NEW YORK TIMES EDITORS' CHOICE - A deeply reported, searingly honest
portrait of the death penalty in Texas--and what it tells us about crime
and punishment in America
"If you're one of those people who despair that nothing changes, and
dream that something can, this is a story of how it does."--Anand
Giridharadas, The New York Times Book Review
WINNER OF THE J. ANTHONY LUKAS AWARD
In 1972, the United States Supreme Court made a surprising ruling: the
country's death penalty system violated the Constitution. The backlash
was swift, especially in Texas, where executions were considered part of
the cultural fabric, and a dark history of lynching was masked by gauzy
visions of a tough-on-crime frontier. When executions resumed, Texas
quickly became the nationwide leader in carrying out the punishment.

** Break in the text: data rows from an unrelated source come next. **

Ba₂Ti₆O₁₃ (barium titanium oxide) (space group C2/m, #12), (001) face, terminated by O over Ti (out of BaTi) and O, from the bulk band edges
functional: HSE
ionization potential: 3.5 eV

Tl₂ZrI₅Cl (space group I4mm, #107)
functional: r2SCAN+rVV10
computed smallest direct gap including spin–orbit coupling (SOC): 1.38 eV

Bi₂Te₀.₃₃₃Se₂.₆₆₇ (space group R-3m, #166), randomly mixed alloy
functional: HSE
gap from the valence-band maximum to the conduction-band edge at zone-boundary k = (0, 0, 1.5): 1.05 eV

G-La₂Si₂O₇, La vacancy diffusion, ion charge: 3, path: the easiest
functional: HSE06 on a learned potential's paths
migration barrier: 2.11 eV

intermetallic Ca₆RhPt (space group Amm2, #38)
functional: r2SCAN+rVV10
E_exf: 57.0 meV/Å²
E_exf: 271 meV/atom
density of states D(EF) of the free-standing layer: 0.44 per eV per atom
monolayer work function: 3.02 eV
layer thickness d (between outermost atomic centres): 4.26 Å

δ-AuSn (space group P6₃/mmc, #194), dilute solid solution of iron
functional: r²SCAN
remark: it replaces Au; with a chemical potential of -0.21 eV for the replaced atom
solution energy E_sol (elemental solute reference): 0.57 eV

orthorhombic Sr₂Ge (space group Pnma, #62), (101) face, terminated by Sr over SrGe
functional: r²SCAN
work function Φ: 2.2 eV

PdSeO3 (space group P21/m), interstitial Cu
functional: r2SCAN+rVV10 with HSE06 band edges
remark: further charges may be stable
number of unpaired electrons in the +1 charge state: 0.00
number of unpaired electrons in the 0 charge state: 1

Then, amid a larger wave of criminal justice reform, came the death
penalty's decline, a trend so durable that even in Texas the punishment
appears again close to extinction.
In Let the Lord Sort Them, Maurice Chammah charts the rise and fall of
capital punishment through the eyes of those it touched. We meet Elsa
Alcala, the orphaned daughter of a Mexican American family who found her
calling as a prosecutor in the nation's death penalty capital, before
becoming a judge on the state's highest court. We meet Danalynn Recer, a
lawyer who became obsessively devoted to unearthing the life stories of
men who committed terrible crimes, and fought for mercy in courtrooms
across the state. We meet death row prisoners--many of them once-famous
figures like Henry Lee Lucas, Gary Graham, and Karla Faye Tucker--along
with their families and the families of their victims. And we meet the
executioners, who struggle openly with what society has asked them to
do. In tracing these interconnected lives against the rise of mass
incarceration in Texas and the country as a whole, Chammah explores what
the persistence of the death penalty tells us about forgiveness and
retribution, fairness and justice, history and myth.
Written with intimacy and grace, Let the Lord Sort Them is the
definitive portrait of a particularly American institution.